On 29.11.2008 11:53, Stefan Reinauer wrote:
Carl-Daniel Hailfinger wrote:
I think I can fix that serialization problem,
Aha? Mind to share the insight?
Sure. You found the bug. Really. Remember what you wrote earlier? Let me quote you:
The problem is that we end up with a valid option_table.o file (not truncated) but it has no symbols and no data in there. The file is 900 something bytes, which is exactly the size of an elf object created by touch foo.c gcc -c foo.c -o foo.o
And that's exactly what was happening. How?
Look at how option_table.c and option_table.o are generated. util/options/build_opt_tbl.c is doing that and it seems to be doing this in a way that confuses make. How can creating a simple file confuse make? GCC does it all the time. The answer is that gcc does it differently. Make totally depends on timestamps. It also assumes that if a file is present, it is usable. (Reread the last sentence, it is important.) The only way to make sure that a file is usable directly in the instant it is created (to avoid race conditions) is to demand creating and writing the whole file has to be one atomic operation. There is no way to do that directly with the standard fopen/fwrite/fclose. There is one way out: Use an atomic operation to make the whole file available. Rename is atomic. Create(open)/write/close a file with a temporary unique name, and after that is done, rename it to the file you wanted to create in the first place. gcc does it that way and make is happy. build_opt_tbl creates the files directly and has a HUGE race between fopen and fclose. We're hitting that race condition.

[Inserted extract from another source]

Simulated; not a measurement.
{"formula": "Mn3WO6", "space_group": "R3", "property": "band gap", "method": {"name": "HSE06, without phonons or spin–orbit coupling, but for the values that name the coupling", "program": "dft", "known_error": "In our tests on 44 magnetic insulators of 3d metals, HSE06 missed the measured gap, mostly an edge of absorption, by 0.7 eV on average, and was usually too wide."}, "notes": ["The least direct gap is taken within one spin.", "HSE06's band edges were sought on its k-mesh, at points where the ground state's bands lie at or near their edges, and where its own levels pointed to a narrower gap. So a place that symmetry doesn't fix is usually taken from those bands, and is only rough.", "Excitations within a partly filled d shell can absorb light far below this gap.", "That is with the moments along c, and is only an estimate, since a magnet's band edges may be other states in the two methods.", "Coordinates of k are in the reciprocal axes of the conventional cell.", "The remaining notes are on the crystal's structure and ground state.", "r²SCAN+U can choose the wrong magnetic order, or give one to a crystal that really has none."], "values": {"band_gap_eV": 3.05, "gap_type": "indirect", "valence_top_at": "near k = (0, 0, 1.07)", "conduction_bottom_at": "zone-boundary point k = (0.5, 0, 0.5)", "least_direct_gap_eV": 3.11, "least_direct_gap_at": "zone-boundary point k = (0.5, 0, 0.5)", "band_gap_with_spin_orbit_eV": 2.96, "sizes_of_the_largest_moments_within_atomic_spheres_μB": {"Mn": 4.21}}, "measured": ["Measured: ordered moment 4.2 μB (Ni3TeO6-type, for Mn, 5 K, neutron powder diffraction).", "Measured: ordered moment 4.4 μB (Ni3TeO6-type, for Mn, 5 K, neutron powder diffraction)."], "structure": {"cell": {"a": 5.325, "c": 14.071}, "sites": [["Mn", "3a", 0, 0, 0], ["Mn", "3a", 0, 0, 0.2254], ["Mn", "3a", 0, 0, 0.505], ["W", "3a", 0, 0, 0.7167], ["O", "9b", 0.011, 0.3783, 0.4489], ["O", "9b", 0.0575, 0.6812, 0.2903]], "relaxed_in": "r²SCAN+U (U = 1.7 eV on Mn and 3 eV on W)", "starting_structure": "a calculated one from the Open Quantum Materials Database"}, "ground_state": {"method": "r²SCAN+U", "program": "dft", "energy_above_hull_meV_per_atom": 9, "band_gap_eV": 2.18, "band_gap_with_spin_orbit_eV": 2.09, "magnetic_order": "ferrimagnetic"}, "notes_on_the_results": {"notes": ["Both edges belong to the majority spin.", "The gap with spin–orbit coupling is HSE06's, less the 0.09 eV that the coupling takes from the gap in r²SCAN+U on this structure."]}, "run_times": {"this_property": ["HSE06 single point with band energies (10 atoms, 4×4×4 k-mesh, bands at 4 k-points, spin-polarised): 38 s on 16 vCPUs (AMD EPYC)."]}}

How do we solve it? Two ways are possible: 1. Fix build_opt_tbl.c to use fopen/fwrite/fclose/rename. 2. Perform that logic in the makefile. Fixing build_opt_tbl.c is IMHO the preferred course because it avoids hacks in makefiles.
I'd provide a patch, but my right hand is injured and I am typing with my left hand only (no worries ;-)).
but it seems r3777 makes the situation a bit better than it was before. That alone is an improvement. Stefan, you are right about the time/result tradeoff. If the failure rate stays low enough, we might want to leave your fix in place and simply accept the occassional failure.
Oh, we do want to leave my fix in place, even if you come up with another fix on top of that.
Absolutely. (Technically, the problem will be fixed completely by fixing build_opt_tbl.c even if r3777 is reverted.) Improving make rules for better readability and less overhead is something I'd call a requirement as well, so r3777 is a keeper.
Having two rules for the same set of files is quite unhealthy.
Yes, that's true. We had a similar problem some time back in v2. v3 also has them, but they are not showing up yet. I should resend my v3 dependency fix RFC, maybe it gathers more interest this time.
Regards, Carl-Daniel